● PAGE EXCERPT

Probability of a period resulting in factoring

In Shor's original paper, you can find the following statement:

The multiplicative group (mod $p^α$) for any odd prime power $p^α$ is cyclic [Knuth 1981], so for any odd prime power $p_i^{a_i}$, the probability is at most 1/2 of choosing an $x_i$ having any particular power of two as the largest divisor of its order $r_i$. Thus each of these powers of 2 has at most a 50% probability of agreeing with the previous ones, so all k of them agree with probability at most $1/2^{k−1}$, and there is at least a $1 - 1/2^{k-1}$ chance that the $x$ we choose is good. This scheme will thus work as long as $n$ is odd and not a prime power; finding factors of prime powers can be done efficiently with classical methods

(Oddly, I also found an older version of the paper with a bound of $1-2^{-k}$ instead of $1-2^{1-k}$. Might be an error that was corrected?)

This implies a 50% chance of success of getting a good period (steps 4+5), since all numbers have at least two distinct factors or else can be factored classically.

Probability of a sample determining a period

For getting a good sample (step 3), Shor gives a more complicated bound. If you sample a value with a $k$ that's not relatively prime to the period, the period you recover will be wrong. But integers have a limited number of divisors, and Shor cites a bound:

There are also $r$ possible values for $x^k$, since $r$ is the order of $x$. Thus, there are $r \phi(r)$ states which would enable us to obtain $r$. Since each of these states occurs with probability at least $\frac{1}{3r^2}$, we obtain $r$ with probability at least $\frac{\phi(r)}{3r}$. Using the theorem that $\phi(r)/r > k/\log \log r$ for some fixed $k$ [17, Theorem 328], this shows that we find $r$ at least a $k/ \log \log r$ fraction of the time.

● EXERCISE GOAL
According to the page excerpt on Shor's paper, what bound did the author find in an older version of the paper in place of $1-2^{1-k}$?

● RECORD EXTRACTS

Learned estimates of DFT results for known or invented materials (not calculations):

| crystal | space group | case | method | remark | result |
|---|---|---|---|---|---|
| Cmcm KCuO2(110)/Ia-3 Gd2O3(110) heterostructure | - | - | ML-r2SCAN+rVV10 with HSE06 band edges | 4f levels left out | E_v(KCuO2) - E_v(Gd2O3) -0.5 eV |
| SrF2 | Fm-3m | (111) surface | ML-r2SCAN+rVV10 | - | surface energy γ 0.5 J m-2 |
| BaF8Sc2 | C2/m | (100)-oriented surface, from the bulk band edges | ML-r²SCAN | - | ionization potential 9.3 eV |
| Cu(001) on a zircon-structured HfSiO4(100) substrate | - | - | ML-r2SCAN+rVV10 | this method failed a lab check | interfacial cleavage energy 0.9 J m-2 |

Estimates, from a fitted model

compound | ML-estimated lattice thermal conductivity [W/m·K]
orthorhombic Gd₄InScS₉ (gadolinium indium scandium sulfide) [Aea2]: 1.49
NaRh₁.₇₇Pt₀.₂₃Se₄ (sodium rhodium platinum selenide): 3.63
Ge₀.₉₆₉₆Si₀.₀₄₀₄Te: 1.74
Ag1 Ru1 Sb2: 1.35
orthorhombic intermetallic KZnBi [Pnma]: 1.35
H12 O5 Se2 Si6: 2.60
LaCo₁.₉₈As₁.₉₄Sb₀.₀₆: 4.83
As1 Se1 Tm1: 4.14
Nb0.85Co0.97Mn0.03Sb [F-43m]: 4.09
K₀.₄Cs₀.₆NdS₂ (potassium cesium neodymium sulfide): 2.09
Zn₂Ag₂SnS₅ (zinc silver tin sulfide): 1.44
Ba2 Ca3 O2 S2: 3.37
Bi3 Ge1 Ho1 Te7: 0.52
NiTeAs: 4.52
AlGa₇P₈ (aluminum gallium phosphide): 41.3
Fe2MnSn0.7Sb0.3: 3.32
Ta0.81Ni0.6Ge0.4Ga: 3.54
Sr₅Al₂As₆ (strontium aluminum arsenide): 1.37
cubic Pr₀.₉Fe₃.₉₅Co₀.₀₅Sb₁₂ (praseodymium iron cobalt antimonide) [Im-3]: 1.27
Nd1 Ni1 Sb2: 2.38
Co1 Sb2 Sn1: 3.16
Rh₀.₀₁Pt₀.₉₉As₂ (rhodium platinum arsenide): 19.0
intermetallic BaAu₀.₅Cu₀.₅Bi: 1.44
Yb₀.₉₄Fe₃.₈₈Co₀.₁₂Sb₁₂.₀₇ (ytterbium iron cobalt antimonide): 1.24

## AlAs1−xSbx (x = 0.0625)–Al0.25Ga0.75As0.375P0.625 heterointerface, (001) orientation, at the in-plane lattice constant of GaAs
ML-HSE06+SOC results
remark: this method failed a lab check
conduction-band offset (second layer minus the first layer): 0.1 eV

## TlBiTiMnO6 in R3m
ML-DFT (r2SCAN) results
bulk elastic modulus: 102 GPa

● WRITTEN RESPONSE
$1-2^{-k}$